To-day, my dear Christians, is a day on which, more than on any other, the faithful look up to heaven and reflect, how supremely happy the saints who enjoy the bliss of heaven at the throne of Go; a day on which, by meditating on the never-ending happiness of the saints, an ardent longing is stirred in our hearts that we may one day take part in this happiness. But to reach this happiness we must not be satisfied with meditation alone. We must consider the way of living of the saints upon earth, and ask the question, How did they obtain their blissful state in heaven? We will consider in turn - 
 

I. The state of the saints on earth and


II. The state of the saints in heaven.


May the Lord bless our meditation.


I. The state of the saints on earth, my dear Christians, was neither pleasant, nor easy, not sweet, as the children of this world desire it or try to make it. No. Theirs was a lot both hard and difficult! They trod the paths which their Saviour himself had pointed out to them in the words: "So likewise every one of you that doth not renounce all that he possesseth cannot be my disciple" (Luke xvi 33). They followed the path on which Jesus Christ had promised them crosses and tribulations with these words: "If any man will come after me, let him deny himself and take up his cross and follow me" (Matt. xvi. 24). They followed the path which Jesus calls a "narrow" waythat leadeth to life" (Matt. vii. 14). They followed in the service of God
at threefold hard path - namely, the path of renunciation. They renounced all worldly treasures and goods; they often gave all that they possessed to the poor, and then they themselves led a life of poverty. They wanted to be the disciples of Jesus, who in this world "had nowhere to lay his head" (Matt. viii. 20). They renounced all honors, all the dignities of man. Many of them came of princely and royal families renounced their title to the princely or royal throne which would have given them in the eyes of the world the highest honors, and they lived, unnoticed by the world, a life of greatest humility and retirement, bearing in mind the words of Jesus: "He that humbleth himself shall be exalted" (Luke xviii. 14). They renounced all the pleasures and delights of the world, for they knew that they draw the heart from God and defile the soul with sin, and they sought only their joy in God by leading a holy life in His service, through which they said in the words of the prophet Isaias: "I will greatly rejoice in the Lord, and my soul shall be joyful in my God" Isaias lxi. 10). And by all this renunciation they felt in their souls the highest possible happiness; in them was the world of the Psalmist fulfilled: "Blessed is the man who hath not had regard to vanities" (Ps. xxxix. 5.).
 
Dear Christians! We all have to-day the desire - yes, even the ardent longing - to enjoy one day with the saints in heaven their glory and their happiness.  But let us
consider well that the Christian whose thoughts and actions are only directed toward transitory treasures, honors, and pleasures is not on the path where the joys of heaven are found.
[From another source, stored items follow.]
DLPNO-CCSD(T)/CBS//B3LYP-D4 plus ωB97M-V/SMD solvation run on the aqueous cleavage of the Si-Si bond of Si(SiH3)F2-SiH3 (a cluster model of silicon) by water, 3 further explicit waters, in pure water, associative path (remark: this method missed its lab check) finished: Gibbs free energy of the reactant complex relative to the separated reactants at 25 °C = 23.4 kJ/mol, Gibbs activation energy ΔG‡ of TS1 measured from the separate reactants (2 H transfers with formation of the Si-O bond, 25 °C) = 66.5 kJ/mol, ΔG for forming the first intermediate, an adduct, from the separate reactants at 25 °C = 43.5 kJ/mol, Gibbs energy change from the separated reactants to transition state 2 (Si–Si bond scission) at 25 °C = 96.7 kJ/mol, Gibbs free energy of the second intermediate (bond cleaved, new group on the central atom) relative to the separated reactants at 25 °C = 82.4 kJ/mol, G(product complex) − G(separated reactants) at 25 °C = -97.5 kJ/mol
r²SCAN-D4/SMD//B3LYP-D4 run on the aqueous cleavage of the Si-O bond of Si(OSiH3)(OH)2-OSiH3 (a cluster model of SiO2) by NH3, 3 further explicit waters, etchant at 1 mol/L, associative path (remark: this method missed its lab check) finished: Gibbs free energy of the reactant complex relative to the separated reactants at 25 °C = 3.4 kJ/mol, G_rel of the 1st TS (forming Si–N bond, 25 °C, zero at separated reactants) = 53.5 kJ/mol, ΔG for forming the first intermediate, an adduct, from the separate reactants at 25 °C = 40.4 kJ/mol, free energy of the second transition state (formation of the Si–O bond) relative to the isolated reactants at 25 °C = 83.3 kJ/mol, ΔG(separated reactants → adduct Int2) at 25 °C = 79.0 kJ/mol, ΔG(TS3, 3 H transfers) vs. separated reactants at 25 °C = 107.9 kJ/mol
PBE0-D3(BJ)/SMD//B3LYP-D4 run on SiH3-H + CH3CO3H reaction (Si–H oxidation, aqueous), oxidation by a one-step mechanism, 1 mol dm⁻³ etchant, 3 explicit water molecules added (remark: this method missed its lab check) finished: Gibbs free energy of the reactant 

First-principles data

formula, symmetry, case, observed, method, remark, formation energy per atom [eV/atom]
Y5PtSe4 (yttrium platinum selenide), No. 139, -, -, SOGGA, doubtful: it includes the strain energy of another functional's geometry, -1.66
Fe7Ir, I4/mmm, -, -, r2SCAN, -, -0.09
Ti4MnAu3 intermetallic, No. 123, -, -, MS0, -, -0.56
ZnCdGe2O6, R3, -, -, PBEsol, -, -1.52
WMoS4, Pc, "sheet, 1 layer", -, rev-vdW-DF2, -, -0.94
Ba4Pt4In2SnPbGe8, No. 107, -, -, HSE06, -, -0.65
BeGeN2, No. 122, -, -, PBEsol, -, -0.74
HfTaS3Se, Pm, "sheet, 1 layer", -, r2SCAN, doubtful: it includes the strain energy of another functional's geometry, -1.39
TaCoAl intermetallic, No. 189, -, -, MACE-MPA-0 (machine-learned potential), -, -0.38
VRu3Si2 (vanadium ruthenium silicide), No. 123, -, -, rMS-RPBEl, doubtful: it includes the strain energy of another functional's geometry, -0.60
Cu2SnTeS2, No. 9, -, -, LDA, doubtful: it includes the strain energy of another functional's geometry, -0.26
CdHg3Te4, I-42m, -, -, r2SCAN, -, -0.28
SrRh2Ga2, Fddd, -, -, PET-OMat-S (machine-learned potential), -, -0.68
Rb2InBiBr5Cl, No. 1, -, -, PET-MAD-S 1.6 (machine-learned potential), -, -1.46
PdWP2, P63/mmc, -, -, r2SCAN, -, -0.41
Pd2Au6Al, C2/m, -, -, HSE06, doubtful: it includes the strain energy of another functional's geometry, -0.27
Cu6Zn, R-3, -, -, r2SCAN, -, -0.04
Ca2Ir2GaAl, C2/c, -, -, r²SCAN+D3(BJ)+SOC, doubtful: it includes the strain energy of another functional's geometry, -0.64
Bi4S3O3, No. 9, -, -, MACE-MPA-0 (machine-learned potential), -, -0.78
orthorhombic Cu2GeSe3, No. 44, -, "formation enthalpy = -173.9 kJ/mol (298 K, EMF)", MACE-MPA-0 (machine-learned potential), -, -0.25
TiV2Si6, C222, -, -, HSE06, doubtful: it includes the strain energy of another functional's geometry, -0.54
GaAl2P3 (gallium aluminum phosphide), No. 36, -, -, PBEsol, -, -0.52
Zr2Sn3S5Se5, No. 8, -, -, HSE06+D3(BJ), doubtful: it includes the strain energy of another functional's geometry, -0.93
Ta3Mo4, R-3m, -, -, PET-MAD-S 1.6 (machine-learned potential), -, -0.19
According to r2SCAN, OsAsPo (#14) has a density of 12.25 g cm⁻³, a decomposition energy ΔE$_d$ (compound minus competing phases) of 70 meV/atom and an E$_{coh}$ per atom of 4.47 eV atom⁻¹.
According to r2SCAN, Ga$_4$Ti$_2$Lu (#139) has a density of 7.57 g cm⁻³, a decomposition energy ΔE$_d$ (compound minus competing phases) of -10 meV/atom, an E$_{coh}$ per atom of 4.16 eV atom⁻¹ and a DOS at the Fermi level of 0.49 per eV per atom.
First-principles data

According to HSE06 hybrid DFT, ZnRh₄Zr₂Sc(11-20) surface (R-3m, no. 166) (thickness t = 4.5 Å) has a density of states N(E) averaged over approximately E_F ± 0.2 eV of 0.336 states/eV per atom.
According to MVS, Pd₄Pt₄Mg (I4/mmm, no. 139) has a density of states N(E) averaged over approximately E_F ± 0.2 eV of 0.950 states/eV per atom.
At the rev-vdW-DF2 level, a two-dimensional crystal of Ta₅S₈ (C2/m, no. 12) (2-layer stack) (remark: doubtful) shows a density of states N(E) averaged over approximately E_F ± 0.2 eV of 0.301 states/eV per atom.
At the r2SCAN meta-GGA level, VO(001) surface (P4/nmm, no. 129) (thickness t = 8.9 Å) (remark: doubtful: this method may have relaxed the cell to another structure than the given one) shows a density of states N(E) averaged over approximately E_F ± 0.2 eV of 0.550 states/eV per atom, a spin polarization near the Fermi level of 80.04 % and a largest single-site spin moment (m_max) of 2.376 μB.
According to HSE06 hybrid DFT, CuBa₂O₄(001) surface (I4/mmm, no. 139) (thickness t = 12.8 Å) has a density of states N(E) averaged over approximately E_F ± 0.2 eV of 0.123 states/eV per atom.
According to DFT (PBEsol), CuNi(001) surface (C2/m, no. 12) (thickness t = 4.2 Å) has a density of states N(E) averaged over approximately E_F ± 0.2 eV of 1.344 states/eV per atom and a largest single-site spin moment (m_max) of 0.370 μB.
At the DFT-LDA level, Mo₂WTaC₄(11-20) surface (P3m1, no. 156) (thickness t = 7.3 Å) shows a density of states N(E) averaged over approximately E_F ± 0.2 eV of 0.571 states/eV per atom.
At the r2SCAN+D3(BJ)-ATM level, tetragonal rutile VO₂(110) surface (thickness t = 12.8 Å) shows a density of states N(E) averaged over approximately E_F ± 0.2 eV of 0.293 states/eV per atom, a spin polarization near the Fermi level of 100 % and a largest single-site spin moment (m_max) of 1.082 μB.
At the DFT (PBEsol) level, GaPdMg (P-62m, no. 189) shows a density of states N(E) averaged over approximately E_F ± 0.2 eV of 0.353 states/eV per atom, a modulus of rigidity (Hill average) of 45.58 GPa, a VRH-averaged elastic modulus E of 118.8 GPa, an elastic constant C11 of 179.7 GPa, an elastic constant C12 of 80.51 GPa and an elastic constant C13 of 72.23 GPa.
According to HSE06 hybrid DFT, Pd₂Nb(110) surface (I4/mmm, no. 139) (thickness t = 9.4 Å) has a density of states N(E) averaged over approximately E_F ± 0.2 eV of 0.518 states/eV per atom.
At the HSE06 hybrid DFT level, Rh₂Ta(001) surface (Cmcm, no. 63) (thickness t = 9.7 Å) shows a density of states N(E) averaged over approximately E_F ± 0.2 eV of 0.446 states/eV per atom.
According to HSE06 hybrid DFT, Ru₃Ta₂La(110) surface (P4/mmm, no. 123) (thickness t = 6.6 Å) has a density of states N(E) averaged over approximately E_F ± 0.2 eV of 0.814 states/eV per atom.
According to MS0, InZn₂LaMg(100) surface (I-4m2, no. 119) (thickness t = 4.4 Å) has a density of states N(E) averaged over approximately E_F ± 0.2 eV of 0.990 states/eV per atom.
According to HSE03, a film, in (11-20) orientation, of Zr₄CSb₂As (roughly 7 angstroms thick) has a density of states N(E) averaged over approximately E_F ± 0.2 eV of 0.551 states/eV per atom.
According to DFT (PBEsol), AlAg₃(11-20) surface (R-3m, no. 166) (thickness t = 7.2 Å) has a density of states N(E) averaged over approximately E_F ± 0.2 eV of 0.254 states/eV per atom.
At the DFT (PBEsol) level, Zn₂Pd₃Nb(110) surface (P4/mmm, no. 123) (thickness t = 4.0 Å) shows a density of states N(E) averaged over approximately E_F ± 0.2 eV of 0.773 states/eV per atom.
According to r2SCAN meta-GGA, Cu₅Co₂ (Immm, no. 71) has a density of states N(E) averaged over approximately E_F ± 0.2 eV of 0.517 states/eV per atom, a spin polarization near the Fermi level of -48.50 % and a largest single-site spin moment (m_max) of 1.941 μB.
At the SOGGA level, GaZn₂Y₃ (P-3m1, no. 164) shows a density of states N(E) averaged over approximately E_F ± 0.2 eV of 0.886 states/eV per atom.
At the DFT-LDA level, the (001) surface of CaInF6 (Fm-3m) (17.2 Å film) shows a density of states N(E) averaged over approximately E_F ± 0.2 eV of 1.817 states/eV per atom.
According to DFT (PBEsol), Mo₂Ta₆Hf (C2/m, no. 12) has a density of states N(E) averaged over approximately E_F ± 0.2 eV of 1.014 states/eV per atom, a modulus of rigidity (Hill average) of 72.01 GPa, a VRH-averaged elastic modulus E of 193.2 GPa, a polycrystalline Poisson's ratio ν (Hill average) of 0.341, a longitudinal wave velocity of the polycrystalline aggregate of 4.406 km/s and a transverse elastic wave velocity in the polycrystal of 2.162 km/s.
According to r2SCAN+rVV10, CrMo₄(110) surface (I4/m, no. 87) (thickness t = 14.6 Å) has a density of states N(E) averaged over approximately E_F ± 0.2 eV of 0.735 states/eV per atom.
At the DFT-LDA level, CrP₂(100) surface (C2/m, no. 12) (thickness t = 7.1 Å) shows a density of states N(E) averaged over approximately E_F ± 0.2 eV of 0.585 states/eV per atom.
According to WC, PtSnGe(110) surface (F-43m, no. 216) (thickness t = 6.6 Å) (remark: doubtful) has a density of states N(E) averaged over approximately E_F ± 0.2 eV of 0.530 states/eV per atom.
At the DFT (PBEsol) level, TcRb₂Cl₂Br₄ (I4/mmm, no. 139) shows a density of states N(E) averaged over approximately E_F ± 0.2 eV of 1.262 states/eV per atom, a modulus of rigidity (Hill average) of 7.05 GPa, a VRH-averaged elastic modulus E of 18.30 GPa, an elastic constant C11 of 27.05 GPa, an elastic constant C12 of 7.16 GPa and an elastic constant C13 of 11.62 GPa.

Christians must not desire what is earthly but what is heavenly; not what is false,  but what is true; not what is temporary and fleeting, but what is eternal and never-ending. Therefore our hearts must not be set upon the treasures, honors, and pleasures of this world, so that we may not miss the end for which we were created -heaven. "For what doth is profit a man if he gain the whole world and suffer the loss of his own soul?" (Matt. xvi. 26.). Our Saviour calls to us Christians and exhorts us to strive after the happiness of heaven with these words: "Seek first the kingdom of God" (Matt. vi. 33). "The fool," says St. Ambrose, "holds with them who are of the world; the wise man prefers the eternal glory of heaven" (Serm. 37).
 
The saints of heaven, I will say further, chose to reachheaven by the way of mortification. The saints got to heaven by their virtues. Virtue and sin cannot dwell together in the soul. So that virtue might grow and strengthen, the saints uprooted the wicked propensity to sin in their flesh by practicing mortification. They considered it the object of their lives daily to mortify the desires of the flesh through the spirit, to overcome them, to struggle against them, and to uproot them entirely. "That was," as one of the  saints said, "their work and their struggle." For that reason they fasted  strictly; only tasted the poorest kind of food so as to give to their bodies only strength absolutely necessary, St. Makarius, to mortify himself, for seven long years only ate raw herbs and vegetables moistened in water. We know that many of the holy hermits lived on herbs and roots. Besides this strict fasting, they practiced mortification by chastising and scourging their bodies. They wore hair shirts and coarse garments of penance next to the skin, scourged their bodies with heavy cords and whipped themselves till the blood came. At night they did not lie on a soft bed, but most often on the hard ground, and only for a few hours to rest from their labors. We read in the life of St. Casimir, a Polish prince, that he wore a hair shirt in the midst of the gay pleasures and frivolities of the court; of Louis, King of France, that he never left off his hair shirt; of the pious Philip II. of Spain, that on his dying bed he gave his own son Philip a scourge covered with blood, with these words: "Keep this scourge which has so often been stained with my blood."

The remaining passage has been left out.